The first sentence of Queneau's story "Anglicismes" sounds, in his Franglais, like this: "Un dai vers middai, je tèque le beusse et je sie un jeugne manne avec une grète nèque et un hatte avec une quainnde de lèsse tressés." But in Wright's Englench, because it is a literal translation, this story is now called "Gallicisms", and its first sentence sounds like this: "One zhour about meedee I pree the ohtobyusse and I vee a zhern omm with a daymoorzuray neck and a shappoh with a sorrt of plaited galorng."
Thirlwell calls this "a literal translation". Well, it isn't. I'm not sure what it is, but I don't think a literal translation is possible. The text has broken the model of translations. (It's dead funny, by the way.)
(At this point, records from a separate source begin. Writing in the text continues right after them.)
{"formula": "amorphous Co42Mg41B17", "xc": "ML-r²SCAN", "remark": "a learned potential made the glass", "mass density (ρ) [g/cm^3]": 4.39}
{"formula": "amorphous Ga12Ge13As20Te55", "xc": "an ML model of a learned potential", "mass density (ρ) [g/cm^3]": 5.20}
{"formula": "Re2TcCl3F9 (001) surface", "sg": "P4/mcc", "case": "from the bulk band edges", "xc": "ML-HSE06", "ionization energy [eV]": 7.78}
{"formula": "silicon magnesium oxynitride glass (Si0.6Mg0.4O0.64N0.64)", "xc": "ML-r2SCAN+rVV10", "remark": "a learned potential made the glass", "mass density (ρ) [g/cm^3]": 2.87}
{"formula": "Sr3MgIrO6", "sg": "R-3c", "case": "single Mg ↔ Sr site swap, charge: 0", "xc": "ML-r²SCAN", "antisite pair formation energy (nearby sites) [eV]": 2.18}
{"formula": "La3W on an amorphous HfO2 substrate", "xc": "ML-r²SCAN", "remark": "a learned potential made the glass; this method failed a lab check", "effective work function [eV]": 3.28}
{"formula": "ZnNi3S4", "sg": "P-3m1", "xc": "ML-r2SCAN+rVV10", "formation enthalpy [eV atom⁻¹]": -0.50}
{"formula": "R-3 Zn2SiO4(11-20) on Fm-3m ZrO2(110)", "xc": "ML-r2SCAN+rVV10", "remark": "this method failed a lab check", "work of separation W_sep [J m-2]": 1.67}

ML estimates for known or invented materials (not calculations)

When N on S's site in Ag2HgGeS4 [Pc] (in the growth that favours it most) is calculated with ML-r²SCAN with HSE06 band edges (remark: further charges may be stable), the defect formation energy E^f for a mid-gap Fermi level is 3.28 eV.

At the ML-r²SCAN+rVV10 level, neutral V(O) in monoclinic Sr4Ga2O7 (P21/c) (μ_O at the O-rich limit) shows a formation enthalpy of 4.52 eV.
At the ML-r2SCAN level, neutral V(C) in orthorhombic MnAm2C3 (Immm) (μ_C at the C-rich limit) shows a formation enthalpy of 0.81 eV.
According to ML-r2SCAN, a neutral Ra vacancy in K2RaNb2O7 (I4/mmm) (Ra-rich) has a formation enthalpy of 9.75 eV.
According to ML-r2SCAN, neutral V(Si) in hexagonal Zr3SiC2 (P63/mmc) (μ_Si at the Si-rich limit) has a formation enthalpy of 1.81 eV.
At the ML-r2SCAN level, neutral V(S) in rhombohedral ordered HgSe0.5S0.5 (R3m) (μ_S at the S-rich limit) shows a formation enthalpy of 1.18 eV.
According to ML-PBEsol, neutral V(N) in monoclinic Zr4Zn9In3N5 (Pm) (μ_N at the N-rich limit) has a formation enthalpy of 3.15 eV.
According to ML-r2SCAN, neutral V(Pt) in orthorhombic Pt3Te2 (Cmcm) (μ_Pt at the Pt-rich limit) has a formation enthalpy of 0.24 eV.
At the ML-r²SCAN+rVV10 level, neutral V(Se) in monoclinic Sr2LaSe3 (C2/m) (μ_Se at the Se-rich limit) shows a formation enthalpy of 5.31 eV.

Thirlwell ends with the thought that
A novelist who thinks only about novels in his or her own language is no more a novelist, I think, than one who doesn't think about other novelists at all.One translation I have read is Gilbert Adair's A Void, the brilliant rendering of Georges Perec's La Disparition, in which the phrase "un mauvais roman" is translated as "a Dick Francis". Somehow this is OK - so why am I upset when someone translates "cien metros" as "a hundred yards"? Translation theory looks like more fun than you might imagine.